**** PASSAGE

Ageing into Climate Change

A review of Rati Mehrotra’s “Children of the Sea” in Cli Fi: Canadian Tales of Climate Change (Exile, 2017)

By Derek Newman-Stille

In “Children of the Sea”, Rati Mehrotra links the changes that come with ageing to the changes that come from environmental damage. In Mehrotra’s tale, age becomes a subject of stability in a changing world and an older woman lives through massive climate change while constantly revisiting memories of a time before global environmental catastrophe. 

Auntie Benita is the stable figure as her world changes, watching it shift from her African home. The tides encroach on her home like the memory of all of the destruction and damage that has come from other places through the impact of colonialism and industry. Even the “solutions” to the ecological issues disempower her, located elsewhere and often exploitatively taking advantage of her. Benita watches as an ark ship leaves her planet to seek out another one, trying to bring humanity to another planet and colonize and terraform it since human impact on our own planet has terraformed it into something no longer inhabitable. She has observed failed attempts at reversing global warming as the water from melting icebergs gradually encroached on her home, and finally even saw the bodies of her family members altered and changed to adapt to aquatic life that would become a reality on our world.

********

▸ **EXERCISE DETAILS**
According to the review of "Children of the Sea", what does Benita watch leave her planet to seek out another one?

**** DATA PROVIDED

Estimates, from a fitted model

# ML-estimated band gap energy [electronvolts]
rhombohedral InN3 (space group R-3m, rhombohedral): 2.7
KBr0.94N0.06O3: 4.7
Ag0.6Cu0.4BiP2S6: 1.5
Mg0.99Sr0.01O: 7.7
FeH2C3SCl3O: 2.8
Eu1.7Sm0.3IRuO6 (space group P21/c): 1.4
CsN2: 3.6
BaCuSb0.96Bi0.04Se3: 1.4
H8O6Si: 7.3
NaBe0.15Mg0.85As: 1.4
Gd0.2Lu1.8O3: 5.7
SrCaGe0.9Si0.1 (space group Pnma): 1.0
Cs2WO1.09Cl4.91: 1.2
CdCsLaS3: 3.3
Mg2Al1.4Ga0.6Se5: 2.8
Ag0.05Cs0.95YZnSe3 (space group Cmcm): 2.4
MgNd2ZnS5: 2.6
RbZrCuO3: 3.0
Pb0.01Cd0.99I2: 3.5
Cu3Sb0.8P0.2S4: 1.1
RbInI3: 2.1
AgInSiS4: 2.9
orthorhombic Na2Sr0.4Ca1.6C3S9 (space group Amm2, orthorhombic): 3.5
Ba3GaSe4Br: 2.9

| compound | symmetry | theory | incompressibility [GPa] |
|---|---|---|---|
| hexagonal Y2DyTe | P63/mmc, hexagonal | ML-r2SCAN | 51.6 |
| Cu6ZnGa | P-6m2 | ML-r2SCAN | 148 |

********

▸ **ANSWER TO THIS PROBLEM**
An ark ship.